First, I’m a big fan of drinking. I’ve been getting after it since I was approximately 14 years old with the exception of 2 pregnancies. I am absolutely, unequivocally not an alcoholic (the first step is admitting the problem). I know when to say when (what she really means is she knows when to stop pouring in her glass so it doesn’t spill over the top and force her to quickly move her head so that the drips go directly into her mouth) and I rarely black out (anymore). I can easily go weeks and weeks without drinking (remember, time passes veerrryyy slowly when you are a stay at home mom….weeks to her mean hours really) and not think twice about it. But then the opportunity presents itself and ohhhhhh, look out, me likey me drinky. Now, I didn’t begin as such a seasoned drinker. Like the rest of you, I began at an early age. You know, the sloppy, crying, falling down, grabbing onto you, repetitive, annoying chick that everyone hates. That was me. Over the years, I was able to handle myself more appropriately and I proudly developed into a sloppy, slutty, repetitive, argumentative, aggressive chick . But now, I’m proud to say that I’ve dropped all the previously mentioned habits and now I just drink and tell secrets and loudly, at that (and dance, and ride your childrens’ bikes and scooters around the neighborhood, jump on trampolines topless and finally, dress your dog up in hideous outfits and photograph her).
Here are some pros and cons to drinking….according to me:
Pros:
1. It’s fun
2. It numbs me
3. It allows me to do and say things I wouldn’t normally do or say
4. It gives me liquid courage
5. I find myself even more charming and amusing than I normally am
6. According to my previous statement, it evidently gives me a false sense of security too
Cons:
1. The word “oops” becomes a regular part of my repertoire
2. The first thing out of my mouth the next morning is typically, “are you mad at me”
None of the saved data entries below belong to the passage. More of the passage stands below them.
Computed values

Co6NiPd (Pmn21), 2 + 2 superlattice | DFT (PBEsol) | electronic density of states near the Fermi level (within about 0.4 eV) 0.983 states/eV per atom | spin polarization around the Fermi energy -64.51 % | largest local spin magnetic moment μ<sub>spin</sub> 1.723 Bohr magnetons
tetragonal IrGaRe<sub>6</sub> (P4/mmm, No. 123), (1+1) SL | DFT (PBE) | electronic density of states near the Fermi level (within about 0.4 eV) 0.974 states/eV per atom
tetragonal Cu<sub>2</sub>AgNi (I4/mmm, No. 139) | DFT (PBEsol) | lattice parameter a 3.727 Å | lattice constant c 7.134 Å | D<sub>calc</sub> 9.842 g cm⁻³ | average nearest-neighbor distance 2.579 Å | average distance from Ni to its 12 nearest neighbors 2.598 Å
monoclinic ordered ZrS<sub>1.5</sub>Te<sub>0.5</sub> (C2, No. 5) | GLLB-SC | average electron effective mass 1.03 m₀
SnSSe, ultrathin sheet, bilayer, 0° twist, S atop S | DFT-LDA (remark: doubtful) | E<sub>vac</sub> − E<sub>CBM</sub> 5.33 eV
GeSb<sub>2</sub>Se<sub>4</sub>, ultrathin sheet, bilayer, parallel stacking, Se over Ge | DFT-LDA (remark: doubtful) | WF 5.73 eV
TaNbPb2S4 (P-6m2), 1 + 1 superlattice | BLYP | electronic density of states near the Fermi level (within about 0.4 eV) 0.337 states/eV per atom
tetragonal Ni<sub>2</sub>PdFe (P4/mmm, No. 123) | DFT-LDA | net spin moment 1.14 μB per atom
In<sub>2</sub>Te<sub>3</sub> (diindium tritelluride), ultrathin sheet, bilayer, one layer rotated by 180°, Te directly above Te | r2SCAN+D3(BJ) | WF 5.57 eV
orthorhombic Ti<sub>4</sub>Si<sub>2</sub>PbGe (Pmmm, No. 47), (1+1) SL | PET-MAD-S 1.6 (machine-learned potential) (remark: doubtful: the cell's symmetry or starting geometry may have kept it from a lower structure) | V/N 16.6 A^3/atom
ordered AlSe<sub>0.5</sub>S<sub>0.5</sub>, ultrathin sheet | PBE+D3(BJ) | lattice parameter a 3.638 Å | average nearest-neighbor distance 2.384 Å | distance between the outermost atomic planes 4.820 Å
InSbSe2Te, sheet, two layers, parallel, Te over Se | HSE06 hybrid DFT | calculated electronic band gap 0.15 eV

[PBE] titanium tungsten osmium silicide (Ti5W2Os5Si6) [P1, No. 1]: theoretical E_g = 0.00 eV
[r²SCAN] LaEuIn4 intermetallic [P6_3/mmc, No. 194]: theoretical E_g = 0.00 eV
[HSE06] sodium rhodium selenide (NaRhSe2) [P-3m1, No. 164]: theoretical E_g = 1.56 eV
[r2SCAN+rVV10] ordered YI0.5Cl2.5 [Amm2, No. 38]: theoretical E_g = 2.89 eV
[HSE06] M-type LuTaO4 [C2/c]: theoretical E_g = 5.75 eV
[r2SCANh] Ba3Hf2GeO9 [P63/mmc]: theoretical E_g = 5.13 eV
[HSE06] yttrium copper telluride (YCuTe2) [P6_3mc, No. 186]: theoretical E_g = 1.17 eV [lab value: YCuTe2 (low-temperature trigonal, P-3m1): band gap 0.6 eV (ceramic)]
[HSE06] cesium lithium aluminum phosphide (Cs2LiAlP2) [P-4m2, No. 115]: theoretical E_g = 1.53 eV
[an optimally tuned hybrid with spin-orbit coupling] MgSeO3 (magnesium selenite) [Pnma, No. 62]: theoretical E_g = 6.62 eV
[DD-RSH-CAM with spin-orbit coupling] ordered In0.25Ga0.75N [Pmn2_1, No. 31]: theoretical E_g = 2.68 eV [lab value: In0.25Ga0.75N (alloy, P63mc): band gap 2.55 eV (film, 105 nm, 295 K, optical transmission)]
[r2SCAN+U] beryllium vanadium oxide (BeV2O6) [P-1, No. 2]: theoretical E_g = 3.09 eV
[PBE] PrP2 (praseodymium diphosphide) [P2_1/c, No. 14] (remark: 4f levels left out): theoretical E_g = 0.00 eV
Computed values

Q: What does HISS give for a 2D slab of USbAsO6 (+2% biaxial strain in its plane) (remark: doubtful)?
A: The electron affinity is 2.80 eV.

Task: estimate the r²SCAN result for Cu2Sb-type MnAlGe [P4/nmm] (-0.75% biaxial strain in the (001) plane).
Answer: density of states within about 0.2 eV of the Fermi level 0.325 states/eV per atom, spin polarisation near the Fermi level 32.80 % and largest spin moment on one atom 2.264 μB
Experiment gives unstrained MnAlGe (P4/nmm) an ordered moment of 1.4 μB (powder, for Mn, neutron diffraction).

DFT results

Q: What does PET-OMAD-S (machine-learned potential) give for LiAsSe$_{2}$ in C2/m, monoclinic?
A: The formation energy from the elements is -0.6 eV per atom.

formula  symmetry  system  theory  remark  result  experimental value
Mg4NiCu  P4/mcc  lithium replacing magnesium, 12.5% Li substitution  r²SCAN  -  density of states within about 0.4 eV of the Fermi level 0.378 states/eV per atom  -
Y5NiAu4  P4/mmm  (101) slab, 13.8 Å thick film  HSE  doubtful: it includes the strain energy of another functional's geometry  surface energy 1.16 J/m²  -
Hf2N2Se  Immm  (010) surface, 12.3 Å film  r²SCAN  -  ionization energy 5.47 eV  -
YbAuSb  P6_3mc  (10-10) slab, 4.0 Å thick film  r²SCAN+D4+SOC  doubtful: the average over energy may be far from the value at the Fermi level itself, and can even change the other way  density of states within about 0.2 eV of the Fermi level 3.225 states/eV per atom  -
V2RhPt  Cmmm  neutral vacancy on the vanadium sublattice, 32-atom cell, μi = μi(pure element)  r²SCAN  -  formation energy 2.56 eV  -
Y2Cu2Ga  C2/c  (100) slab, 9.1 Å thick film  r²SCAN+rVV10  -  density of states within about 0.2 eV of the Fermi level 0.802 states/eV per atom  -
andalusite (Al2SiO5)  -  indium replacing silicon, 1/4 substitution  GGA-PBEsol  -  net spin moment of the cell 1 μB; largest spin moment on one atom 0.232 μB  -
ScTe3  Cmcm  2D sheet, 1-layer-thick film  rVV10  -  formation energy -0.58 eV per atom  -
Sn2HgBi2  P-1  -  MACE-MPA-0 (machine-learned potential)  doubtful: it relaxed to a cell whose proportions differ from the given one's by over 8%  volume 30.3 Å³ per atom  -
KSnH  P2_1/m  (010) slab, 13.7 Å thick film  r²SCAN  -  ionization energy 2.88 eV  -
YVO4  C2/c  Pb substituting for V, 1 in 4  r²SCAN0  -  calculated widest gap near the Fermi level 3.829 eV; calculated gap between filled and empty levels 0.000 eV; net spin moment of the cell 1 μB; largest spin moment on one atom 0.212 μB  undoped YVO4 (zircon, I41/amd): band gap 3.8 eV (single crystal, optical absorption and reflectance)
Zr4C2SiSn  P-6m2  neutral silicon-on-carbon antisite, 32 atoms per supercell  DFT-LDA  -  density of states within about 0.4 eV of the Fermi level 0.369 states/eV per atom  -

Computed values

Calculations on Ta₂Ir₂InSb (I4̄2d) with r²SCAN yield an average on-site harmonic force constant for tantalum of 234 N/m, an average on-site harmonic force constant for iridium of 271 N/m, an average on-site harmonic force constant for indium of 184 N/m and an average on-site harmonic force constant for antimony of 226 N/m. With r2SCAN+U, we obtain for lithium hexafluoromanganate(IV) (P3̄m1) a pressure derivative of the highest mode frequency of 4.6 cm-1/GPa, a Grüneisen parameter of the highest-frequency mode of 0.36, a minimum of −∂ln ωi/∂ln V over modes with ωi ≥ 50 cm-1 of 0.13 and a K of 55 GPa.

At the r²SCAN level, CrCuGeS₄ (Imma, #74) shows a ΔE to next VB (same spin) of 0.00 eV.
According to r2SCAN+rVV10, lithium indium protactinium chloride (LiInPaCl₆) (P3̄1c, #163) has a ΔE to next VB (same spin) of 0.00 eV and an energy offset to the valence-band maximum of the other spin channel of 1.31 eV.
According to r²SCAN, PrRuO3 (Pnma) has a ΔE to next VB (same spin) of 0.00 eV.
According to r2SCAN+rVV10, rubidium bismuth plutonium telluride (Rb₂BiPuTe₄) (P2/m, #10) has a ΔE to next VB (same spin) of 0.22 eV.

Computed values

Task: estimate the DFT-r2SCAN result for cubic Nb2MnFe (Fm-3m, #225).
Answer: largest spin moment within a sphere 1.79 μB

3. Killer hangovers (can’t exactly bite the snake that bit you when you have 2 little kids. Well, you could, but your oldest would probably tell his principal and your mother in law would end up raising your kids).
4. It often results in pregnancy
5. which often results in children
6. There are these nasty little devices that often accompany drinking. They are called cameras and the raw footage that ensues is often atrocious.
7. My boobs pop out a lot when I drink.
8. Police don’t like me when I drink.
9. I usually get a disgusting rat’s nest in the back of my head when I drink.
10. I spill things a lot when I drink.
11. I admit things to people that really ought to be kept to myself.
12. I lose feeling in my lips, which by itself isn't necessarily bad, but can turn ugly when applying lipliner & stick.
OK, so evidently the cons outweigh the pros, but in the end, isn’t it all relative? (hint: I always say that when I can’t make a point).